_Task description_: Pull every line with the word "PBEsol" out of the entries below.

··· Input data

Relaxed structures: La2PtAl3

In La2PtAl3, one Al atom in 12 was replaced by Zn or Sn. All runs used one cell of 24 atoms, in which the atoms and the lattice relaxed.

Zn substituting for Al in La2PtAl3 (R-3m), 1 in 12, relaxed in r2SCAN:
{"group": "C2/m", "cell": {"a": 11.28, "b": 11.284, "c": 7.947, "beta": 90.58}, "sites": [["Al", "2a", 0, 0, 0], ["Al", "4f", 0.25, 0.25, 0.5], ["Al", "8j", 0.1245, 0.1259, 0.7501], ["Al", "8j", 0.1256, 0.3767, 0.7523], ["La", "4i", 0.1243, 0, 0.3755], ["La", "4i", 0.1257, 0.5, 0.3728], ["La", "8j", 0.125, 0.2507, 0.1254], ["Pt", "4h", 0, 0.251, 0.5], ["Pt", "4i", 0.2451, 0, 0.0019], ["Zn", "2b", 0, 0.5, 0]]}

Zn substituting for Al in La2PtAl3 (R-3m), 1 in 12, relaxed in PBEsol:
{"group": "C2/m", "cell": {"a": 11.152, "b": 11.199, "c": 7.872, "beta": 90.83}, "sites": [["Al", "2a", 0, 0, 0], ["Al", "4f", 0.25, 0.25, 0.5], ["Al", "8j", 0.1245, 0.1259, 0.7501], ["Al", "8j", 0.1254, 0.3766, 0.7524], ["La", "4i", 0.1241, 0, 0.3753], ["La", "4i", 0.1256, 0.5, 0.3723], ["La", "8j", 0.1252, 0.2507, 0.1256], ["Pt", "4h", 0, 0.2513, 0.5], ["Pt", "4i", 0.2461, 0, 0.0018], ["Zn", "2b", 0, 0.5, 0]]}

Zn substituting for Al in La2PtAl3 (R-3m), 1 in 12, relaxed in r2SCAN+SOC:
{"group": "C2/m", "cell": {"a": 11.278, "b": 11.276, "c": 7.943, "beta": 90.54}, "sites": [["Al", "2a", 0, 0, 0], ["Al", "4f", 0.25, 0.25, 0.5], ["Al", "8j", 0.1245, 0.1259, 0.7501], ["Al", "8j", 0.1256, 0.3767, 0.7522], ["La", "4i", 0.1241, 0, 0.3753], ["La", "4i", 0.1256, 0.5, 0.3726], ["La", "8j", 0.1251, 0.2506, 0.1256], ["Pt", "4h", 0, 0.251, 0.5], ["Pt", "4i", 0.2452, 0, 0.0019], ["Zn", "2b", 0, 0.5, 0]]}

Zn substituting for Al in La2PtAl3 (R-3m), 1 in 12, relaxed in HSE06:
{"group": "C2/m", "cell": {"a": 11.266, "b": 11.312, "c": 7.956, "beta": 90.76}, "sites": [["Al", "2a", 0, 0, 0], ["Al", "4f", 0.25, 0.25, 0.5], ["Al", "8j", 0.1247, 0.1257, 0.7501], ["Al", "8j", 0.1257, 0.3763, 0.7519], ["La", "4i", 0.1237, 0, 0.3755], ["La", "4i", 0.1257, 0.5, 0.3735], ["La", "8j", 0.1253, 0.2498, 0.1254], ["Pt", "4h", 0, 0.2507, 0.5], ["Pt", "4i", 0.2453, 0, 0.0019], ["Zn", "2b", 0, 0.5, 0]]}

Sn substituting for Al in La2PtAl3 (R-3m), 1 in 12, relaxed in r2SCAN:
{"group": "C2/m", "cell": {"a": 11.323, "b": 11.368, "c": 8.025, "beta": 91.78}, "sites": [["Al", "2a", 0, 0, 0], ["Al", "4f", 0.25, 0.25, 0.5], ["Al", "8j", 0.1249, 0.1249, 0.7515], ["Al", "8j", 0.129, 0.3724, 0.7415], ["La", "4i", 0.1245, 0, 0.378], ["La", "4i", 0.1286, 0.5, 0.3765], ["La", "8j", 0.1234, 0.2499, 0.1253], ["Pt", "4h", 0, 0.2503, 0.5], ["Pt", "4i", 0.2382, 0, 0.0076], ["Sn", "2b", 0, 0.5, 0]]}

Sn substituting for Al in La2PtAl3 (R-3m), 1 in 12, relaxed in PBEsol:
{"group": "C2/m", "cell": {"a": 11.199, "b": 11.278, "c": 7.948, "beta": 92.01}, "sites": [["Al", "2a", 0, 0, 0], ["Al", "4f", 0.25, 0.25, 0.5], ["Al", "8j", 0.1251, 0.125, 0.7514], ["Al", "8j", 0.1291, 0.373, 0.7425], ["La", "4i", 0.1242, 0, 0.3778], ["La", "4i", 0.1284, 0.5, 0.3763], ["La", "8j", 0.1232, 0.25, 0.1256], ["Pt", "4h", 0, 0.2502, 0.5], ["Pt", "4i", 0.239, 0, 0.0075], ["Sn", "2b", 0, 0.5, 0]]}

Sn substituting for Al in La2PtAl3 (R-3m), 1 in 12, relaxed in r2SCAN+SOC:
{"group": "C2/m", "cell": {"a": 11.327, "b": 11.355, "c": 8.019, "beta": 91.73}, "sites": [["Al", "2a", 0, 0, 0], ["Al", "4f", 0.25, 0.25, 0.5], ["Al", "8j", 0.1249, 0.1249, 0.7515], ["Al", "8j", 0.129, 0.3725, 0.7415], ["La", "4i", 0.1243, 0, 0.3776], ["La", "4i", 0.1283, 0.5, 0.3761], ["La", "8j", 0.1237, 0.2499, 0.1257], ["Pt", "4h", 0, 0.2505, 0.5], ["Pt", "4i", 0.2382, 0, 0.0073], ["Sn", "2b", 0, 0.5, 0]]}

Sn substituting for Al in La2PtAl3 (R-3m), 1 in 12, relaxed in HSE06:
{"group": "C2/m", "cell": {"a": 11.32, "b": 11.379, "c": 8.024, "beta": 92.01}, "sites": [["Al", "2a", 0, 0, 0], ["Al", "4f", 0.25, 0.25, 0.5], ["Al", "8j", 0.125, 0.125, 0.7518], ["Al", "8j", 0.129, 0.3725, 0.7416], ["La", "4i", 0.1242, 0, 0.3777], ["La", "4i", 0.129, 0.5, 0.3764], ["La", "8j", 0.1231, 0.2499, 0.1256], ["Pt", "4h", 0, 0.2498, 0.5], ["Pt", "4i", 0.239, 0, 0.0078], ["Sn", "2b", 0, 0.5, 0]]}
Relaxed point defects in ZnAgGaTe3 (I-42d)

Each is one defect in a periodic cell, named by the atoms that it adds and removes. Nearby atoms may have rearranged, and its site needn't be the most stable one. Unless it was free, the lattice is the bulk crystal's, which may come from another functional.

Zn in place of one Ga atom (Ag36Ga35Te108Zn37, charge -1), relaxed in r2SCAN+rVV10:
216
Lattice="18.6941 0 0 0 18.6941 0 9.347 9.347 18.1894" pbc="T T T"
Zn 12.461 0 -0.001
Zn 9.348 3.118 0.006
Zn 15.577 3.121 0.001
Zn 15.578 9.343 0.004
Zn 3.116 9.36 0.001
Zn 3.114 15.581 0.001
Zn 9.345 15.585 0.006
Zn 15.571 15.576 0
Te 4.612 1.476 1.464
Te 10.844 1.472 1.469
Te 17.074 1.473 1.464
Te 1.618 4.761 1.466
Te 7.845 4.761 1.464
Te 14.079 4.758 1.47
Te 4.613 7.709 1.458
Te 10.843 7.709 1.458
Te 17.08 7.702 1.469
Te 1.61 10.992 1.47
Te 7.849 10.988 1.46
Te 14.077 10.986 1.464
Te 4.612 13.938 1.467
Te 10.845 13.934 1.461
Te 17.073 13.934 1.465
Te 1.614 17.222 1.467
Te 7.845 17.225 1.47
Te 14.078 17.22 1.467
Ag 6.235 3.114 2.947
Ag 18.698 3.113 2.948
Ag 6.231 9.348 2.946
Ag 12.464 9.341 2.948
Ag 18.694 9.345 2.948
Ag 6.23 15.58 2.949
Ag 12.46 15.575 2.945
Ag 18.693 15.575 2.949
Ag 12.467 3.11 2.95
Ga 3.12 6.236 3.049
Ga 9.349 6.231 3.047
Ga 9.344 12.461 3.047
Ga 15.573 12.456 3.049
Ga 15.583 6.225 3.055
Ga 3.11 12.467 3.054
Ga 3.114 18.696 3.056
Ga 9.346 18.692 3.054
Ga 15.578 18.689 3.056
Te 4.621 4.672 4.545
Te 10.853 4.67 4.547
Te 7.841 7.787 4.549
Te 20.306 7.792 4.548
Te 4.619 10.906 4.547
Te 10.853 10.904 4.548
Te 17.081 10.9 4.545
Te 7.842 14.02 4.549
Te 14.071 14.016 4.545
Te 4.62 17.136 4.549
Te 10.85 17.132 4.546
Te 17.088 4.67 4.55
Te 14.074 7.783 4.551
Te 20.304 14.022 4.555
Te 17.082 17.131 4.555
Te 14.076 20.249 4.554
Te 7.846 20.251 4.55
Te 20.305 20.251 4.559
Ga 3.115 9.349 6.05
Ga 9.347 9.346 6.048
Ga 15.579 9.344 6.048
Ga 9.345 15.578 6.05
Ga 3.12 3.119 6.057
Ga 9.349 3.114 6.051
Ag 18.692 6.236 6.146
Ag 18.693 12.455 6.146
Ga 15.572 15.571 6.055
Ga 21.802 15.588 6.059
Ag 6.234 18.691 6.146
Ag 12.456 18.693 6.146
Ga 15.59 21.8 6.058
Ag 6.229 6.228 6.152
Ag 12.463 6.224 6.153
Ag 6.226 12.465 6.151
Ag 12.462 12.462 6.152
Ag 18.692 18.691 6.165
Te 7.853 4.59 7.631
Te 14.085 4.589 7.63
Te 20.309 4.603 7.619
Te 4.611 7.871 7.632
Te 10.844 7.869 7.633
Te 17.075 7.871 7.633
Te 7.85 10.822 7.629
Te 14.083 10.82 7.629
Te 20.315 10.823 7.632
Te 4.612 14.103 7.634
Te 10.842 14.101 7.633
Te 17.076 14.087 7.62
Te 20.314 17.046 7.646
Te 7.852 17.053 7.63
Te 14.069 17.054 7.617
Te 4.624 20.329 7.622
Te 10.843 20.332 7.634
Te 17.07 20.335 7.646
Zn 9.349 6.228 9.098
Zn 15.584 6.225 9.102
Zn 21.81 6.224 9.096
Zn 6.231 9.348 9.093
Zn 12.464 9.348 9.092
Zn 18.695 9.349 9.095
Zn 9.346 12.462 9.097
Zn 15.577 12.466 9.094
Zn 21.805 12.469 9.103
Zn 6.228 15.584 9.097
Zn 12.467 15.578 9.09
Zn 18.643 15.6 9.115
Zn 15.598 18.644 9.118
Zn 9.347 18.692 9.1
Zn 21.783 18.735 9.118
Zn 6.228 21.81 9.092
Zn 12.468 21.807 9.097
Zn 18.739 21.784 9.112
Te 23.447 17.202 10.549
Te 13.945 20.192 10.547
Te 7.712 7.736 10.557
Te 13.938 7.733 10.557
Te 20.172 7.73 10.559
Te 10.988 10.964 10.559
Te 17.223 10.972 10.561
Te 23.455 10.968 10.559
Te 7.707 13.963 10.558
Te 13.934 13.959 10.56
Te 20.165 13.975 10.551
Te 10.997 17.199 10.56
Te 17.221 17.203 10.577
Te 7.705 20.194 10.558
Te 20.163 20.183 10.581
Te 10.992 23.428 10.563
Te 17.226 23.416 10.552
Te 23.46 23.435 10.564
Ag 9.348 9.351 12.04
Ag 15.579 9.351 12.04
Ag 21.809 9.353 12.041
Ag 9.347 15.585 12.039
Ag 15.576 15.592 12.022
Ag 9.347 21.812 12.041
Ag 21.806 21.81 12.023
Ga 6.237 6.237 12.141
Ga 12.466 12.466 12.14
Ga 18.699 12.483 12.144
Ga 24.929 12.466 12.148
Ag 21.802 15.594 12.051
Ga 12.485 18.697 12.142
Ga 24.912 18.699 12.142
Ag 15.583 21.805 12.052
Ga 12.467 24.93 12.147
Ga 18.696 24.912 12.14
Zn 18.69 18.69 12.167
Te 10.902 7.74 13.64
Te 17.139 7.734 13.638
Te 23.37 7.738 13.64
Te 7.793 10.957 13.644
Te 14.019 10.96 13.644
Te 20.25 10.963 13.644
Te 10.909 13.971 13.638
Te 17.134 13.982 13.639
Te 23.37 13.969 13.632
Te 7.784 17.193 13.641
Te 20.25 17.185 13.647
Te 10.912 20.199 13.636
Te 17.136 20.206 13.642
Te 23.364 20.196 13.647
Te 7.787 23.422 13.644
Te 14.018 23.424 13.637
Te 20.251 23.411 13.647
Te 14.025 17.195 13.652
Ga 9.349 12.472 15.136
Ga 15.586 12.477 15.13
Ga 21.81 12.475 15.139
Ga 21.794 18.647 15.117
Ga 9.348 18.701 15.133
Ga 15.596 18.744 15.118
Ga 9.345 24.929 15.138
Ga 15.578 24.926 15.139
Ga 21.802 24.924 15.133
Ag 18.69 9.35 15.244
Ag 12.459 9.35 15.243
Ag 24.921 9.351 15.244
Ag 12.465 15.589 15.238
Ag 18.705 15.587 15.243
Ag 24.919 15.58 15.244
Ag 12.461 21.813 15.244
Ag 18.674 21.806 15.247
Ag 24.915 21.807 15.239
Te 10.823 10.975 16.723
Te 17.052 10.974 16.724
Te 23.281 10.97 16.725
Te 14.107 13.967 16.722
Te 20.328 13.953 16.734
Te 26.566 13.962 16.725
Te 10.823 17.207 16.722
Te 17.048 17.209 16.711
Te 23.293 17.201 16.737
Te 14.093 20.192 16.733
Te 20.343 20.185 16.709
Te 26.56 20.189 16.723
Te 10.817 23.432 16.725
Te 17.053 23.444 16.734
Te 23.277 23.43 16.724
Te 14.101 26.426 16.727
Te 20.333 26.423 16.727
Te 26.561 26.422 16.726
Zn 9.347 9.35 18.184
Zn 15.58 9.352 18.186
Zn 12.47 12.474 18.185
Zn 9.352 15.584 18.183
Zn 15.59 15.596 18.173
Zn 21.811 15.577 18.185
Zn 18.697 18.701 18.167
Zn 15.576 21.812 18.183
Zn 21.8 21.795 18.177
Zn 28.036 21.806 18.185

······

_Response to the task_:
Zn substituting for Al in La2PtAl3 (R-3m), 1 in 12, relaxed in PBEsol:
Sn substituting for Al in La2PtAl3 (R-3m), 1 in 12, relaxed in PBEsol:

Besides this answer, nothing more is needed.